- Activity
Copy all of the material below, line for line.

- Given information
== Segment start ==
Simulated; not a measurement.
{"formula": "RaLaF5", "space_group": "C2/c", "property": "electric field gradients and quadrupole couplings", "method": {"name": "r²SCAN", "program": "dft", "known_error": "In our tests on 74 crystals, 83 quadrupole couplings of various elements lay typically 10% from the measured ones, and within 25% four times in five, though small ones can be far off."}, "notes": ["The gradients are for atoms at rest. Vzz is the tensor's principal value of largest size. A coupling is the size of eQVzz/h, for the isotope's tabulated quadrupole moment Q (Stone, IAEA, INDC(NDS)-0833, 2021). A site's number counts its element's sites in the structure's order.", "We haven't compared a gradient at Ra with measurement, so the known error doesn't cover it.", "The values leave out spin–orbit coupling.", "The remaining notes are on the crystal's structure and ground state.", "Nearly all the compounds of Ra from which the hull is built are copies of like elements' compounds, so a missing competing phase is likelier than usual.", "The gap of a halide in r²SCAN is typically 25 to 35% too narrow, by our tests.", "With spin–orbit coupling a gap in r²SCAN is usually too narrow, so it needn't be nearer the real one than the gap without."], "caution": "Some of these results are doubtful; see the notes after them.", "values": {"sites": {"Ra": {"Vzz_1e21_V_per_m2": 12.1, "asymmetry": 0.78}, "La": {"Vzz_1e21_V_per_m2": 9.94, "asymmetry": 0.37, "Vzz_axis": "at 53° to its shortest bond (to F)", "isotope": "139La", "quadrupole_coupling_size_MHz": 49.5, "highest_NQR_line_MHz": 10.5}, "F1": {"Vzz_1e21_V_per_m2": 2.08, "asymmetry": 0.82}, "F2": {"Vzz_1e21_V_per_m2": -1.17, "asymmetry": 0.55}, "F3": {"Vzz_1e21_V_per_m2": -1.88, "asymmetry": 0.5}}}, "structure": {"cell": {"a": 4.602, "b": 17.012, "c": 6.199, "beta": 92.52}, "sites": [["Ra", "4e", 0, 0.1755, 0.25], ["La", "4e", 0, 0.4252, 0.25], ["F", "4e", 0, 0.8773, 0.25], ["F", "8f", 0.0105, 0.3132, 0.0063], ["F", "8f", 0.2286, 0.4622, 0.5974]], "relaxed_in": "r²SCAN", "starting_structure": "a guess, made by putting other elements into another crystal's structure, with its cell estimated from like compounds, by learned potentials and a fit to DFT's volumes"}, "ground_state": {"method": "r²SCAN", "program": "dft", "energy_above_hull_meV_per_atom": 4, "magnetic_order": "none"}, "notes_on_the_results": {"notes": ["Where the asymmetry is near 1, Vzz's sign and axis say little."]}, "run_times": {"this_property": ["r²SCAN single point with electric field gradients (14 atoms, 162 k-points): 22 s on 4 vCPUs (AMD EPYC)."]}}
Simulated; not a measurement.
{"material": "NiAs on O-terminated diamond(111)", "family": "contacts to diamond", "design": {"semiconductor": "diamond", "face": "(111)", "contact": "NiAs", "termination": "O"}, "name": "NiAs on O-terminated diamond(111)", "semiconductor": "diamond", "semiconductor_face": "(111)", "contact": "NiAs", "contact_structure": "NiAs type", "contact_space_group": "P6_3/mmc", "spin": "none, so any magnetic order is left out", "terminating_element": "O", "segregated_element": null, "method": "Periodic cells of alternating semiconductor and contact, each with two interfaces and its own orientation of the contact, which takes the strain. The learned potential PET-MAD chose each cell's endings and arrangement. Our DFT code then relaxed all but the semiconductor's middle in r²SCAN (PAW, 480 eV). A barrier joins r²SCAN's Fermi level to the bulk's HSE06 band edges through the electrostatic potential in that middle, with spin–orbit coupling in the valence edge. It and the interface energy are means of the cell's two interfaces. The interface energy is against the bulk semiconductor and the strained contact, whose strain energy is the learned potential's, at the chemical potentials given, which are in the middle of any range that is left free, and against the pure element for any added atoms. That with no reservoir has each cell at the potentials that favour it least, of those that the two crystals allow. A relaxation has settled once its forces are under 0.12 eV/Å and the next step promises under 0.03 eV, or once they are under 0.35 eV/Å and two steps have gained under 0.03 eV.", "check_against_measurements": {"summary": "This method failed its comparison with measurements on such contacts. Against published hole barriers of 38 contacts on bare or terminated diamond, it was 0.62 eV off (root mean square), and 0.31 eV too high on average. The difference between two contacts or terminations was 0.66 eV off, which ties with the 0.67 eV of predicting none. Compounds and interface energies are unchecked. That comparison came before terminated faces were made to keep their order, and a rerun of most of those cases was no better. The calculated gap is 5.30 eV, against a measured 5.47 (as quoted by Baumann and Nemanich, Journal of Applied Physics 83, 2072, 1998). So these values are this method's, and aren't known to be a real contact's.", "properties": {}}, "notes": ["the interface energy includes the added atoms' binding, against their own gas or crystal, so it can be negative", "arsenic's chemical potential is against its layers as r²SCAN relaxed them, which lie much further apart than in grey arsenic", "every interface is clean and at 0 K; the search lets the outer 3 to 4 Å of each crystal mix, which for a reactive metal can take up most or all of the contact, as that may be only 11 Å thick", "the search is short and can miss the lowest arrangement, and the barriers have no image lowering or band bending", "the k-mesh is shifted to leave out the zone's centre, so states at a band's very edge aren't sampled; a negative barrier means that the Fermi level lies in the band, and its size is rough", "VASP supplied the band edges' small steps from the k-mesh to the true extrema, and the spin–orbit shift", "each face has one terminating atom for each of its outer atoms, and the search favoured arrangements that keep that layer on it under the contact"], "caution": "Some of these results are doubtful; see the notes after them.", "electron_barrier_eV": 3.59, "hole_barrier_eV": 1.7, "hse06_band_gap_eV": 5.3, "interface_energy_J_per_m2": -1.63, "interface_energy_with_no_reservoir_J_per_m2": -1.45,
== Segment end ==
- Reply
Simulated; not a measurement.
{"formula": "RaLaF5", "space_group": "C2/c", "property": "electric field gradients and quadrupole couplings", "method": {"name": "r²SCAN", "program": "dft", "known_error": "In our tests on 74 crystals, 83 quadrupole couplings of various elements lay typically 10% from the measured ones, and within 25% four times in five, though small ones can be far off."}, "notes": ["The gradients are for atoms at rest. Vzz is the tensor's principal value of largest size. A coupling is the size of eQVzz/h, for the isotope's tabulated quadrupole moment Q (Stone, IAEA, INDC(NDS)-0833, 2021). A site's number counts its element's sites in the structure's order.", "We haven't compared a gradient at Ra with measurement, so the known error doesn't cover it.", "The values leave out spin–orbit coupling.", "The remaining notes are on the crystal's structure and ground state.", "Nearly all the compounds of Ra from which the hull is built are copies of like elements' compounds, so a missing competing phase is likelier than usual.", "The gap of a halide in r²SCAN is typically 25 to 35% too narrow, by our tests.", "With spin–orbit coupling a gap in r²SCAN is usually too narrow, so it needn't be nearer the real one than the gap without."], "caution": "Some of these results are doubtful; see the notes after them.", "values": {"sites": {"Ra": {"Vzz_1e21_V_per_m2": 12.1, "asymmetry": 0.78}, "La": {"Vzz_1e21_V_per_m2": 9.94, "asymmetry": 0.37, "Vzz_axis": "at 53° to its shortest bond (to F)", "isotope": "139La", "quadrupole_coupling_size_MHz": 49.5, "highest_NQR_line_MHz": 10.5}, "F1": {"Vzz_1e21_V_per_m2": 2.08, "asymmetry": 0.82}, "F2": {"Vzz_1e21_V_per_m2": -1.17, "asymmetry": 0.55}, "F3": {"Vzz_1e21_V_per_m2": -1.88, "asymmetry": 0.5}}}, "structure": {"cell": {"a": 4.602, "b": 17.012, "c": 6.199, "beta": 92.52}, "sites": [["Ra", "4e", 0, 0.1755, 0.25], ["La", "4e", 0, 0.4252, 0.25], ["F", "4e", 0, 0.8773, 0.25], ["F", "8f", 0.0105, 0.3132, 0.0063], ["F", "8f", 0.2286, 0.4622, 0.5974]], "relaxed_in": "r²SCAN", "starting_structure": "a guess, made by putting other elements into another crystal's structure, with its cell estimated from like compounds, by learned potentials and a fit to DFT's volumes"}, "ground_state": {"method": "r²SCAN", "program": "dft", "energy_above_hull_meV_per_atom": 4, "magnetic_order": "none"}, "notes_on_the_results": {"notes": ["Where the asymmetry is near 1, Vzz's sign and axis say little."]}, "run_times": {"this_property": ["r²SCAN single point with electric field gradients (14 atoms, 162 k-points): 22 s on 4 vCPUs (AMD EPYC)."]}}
Simulated; not a measurement.
{"material": "NiAs on O-terminated diamond(111)", "family": "contacts to diamond", "design": {"semiconductor": "diamond", "face": "(111)", "contact": "NiAs", "termination": "O"}, "name": "NiAs on O-terminated diamond(111)", "semiconductor": "diamond", "semiconductor_face": "(111)", "contact": "NiAs", "contact_structure": "NiAs type", "contact_space_group": "P6_3/mmc", "spin": "none, so any magnetic order is left out", "terminating_element": "O", "segregated_element": null, "method": "Periodic cells of alternating semiconductor and contact, each with two interfaces and its own orientation of the contact, which takes the strain. The learned potential PET-MAD chose each cell's endings and arrangement. Our DFT code then relaxed all but the semiconductor's middle in r²SCAN (PAW, 480 eV). A barrier joins r²SCAN's Fermi level to the bulk's HSE06 band edges through the electrostatic potential in that middle, with spin–orbit coupling in the valence edge. It and the interface energy are means of the cell's two interfaces. The interface energy is against the bulk semiconductor and the strained contact, whose strain energy is the learned potential's, at the chemical potentials given, which are in the middle of any range that is left free, and against the pure element for any added atoms. That with no reservoir has each cell at the potentials that favour it least, of those that the two crystals allow. A relaxation has settled once its forces are under 0.12 eV/Å and the next step promises under 0.03 eV, or once they are under 0.35 eV/Å and two steps have gained under 0.03 eV.", "check_against_measurements": {"summary": "This method failed its comparison with measurements on such contacts. Against published hole barriers of 38 contacts on bare or terminated diamond, it was 0.62 eV off (root mean square), and 0.31 eV too high on average. The difference between two contacts or terminations was 0.66 eV off, which ties with the 0.67 eV of predicting none. Compounds and interface energies are unchecked. That comparison came before terminated faces were made to keep their order, and a rerun of most of those cases was no better. The calculated gap is 5.30 eV, against a measured 5.47 (as quoted by Baumann and Nemanich, Journal of Applied Physics 83, 2072, 1998). So these values are this method's, and aren't known to be a real contact's.", "properties": {}}, "notes": ["the interface energy includes the added atoms' binding, against their own gas or crystal, so it can be negative", "arsenic's chemical potential is against its layers as r²SCAN relaxed them, which lie much further apart than in grey arsenic", "every interface is clean and at 0 K; the search lets the outer 3 to 4 Å of each crystal mix, which for a reactive metal can take up most or all of the contact, as that may be only 11 Å thick", "the search is short and can miss the lowest arrangement, and the barriers have no image lowering or band bending", "the k-mesh is shifted to leave out the zone's centre, so states at a band's very edge aren't sampled; a negative barrier means that the Fermi level lies in the band, and its size is rough", "VASP supplied the band edges' small steps from the k-mesh to the true extrema, and the spin–orbit shift", "each face has one terminating atom for each of its outer atoms, and the search favoured arrangements that keep that layer on it under the contact"], "caution": "Some of these results are doubtful; see the notes after them.", "electron_barrier_eV": 3.59, "hole_barrier_eV": 1.7, "hse06_band_gap_eV": 5.3, "interface_energy_J_per_m2": -1.63, "interface_energy_with_no_reservoir_J_per_m2": -1.45,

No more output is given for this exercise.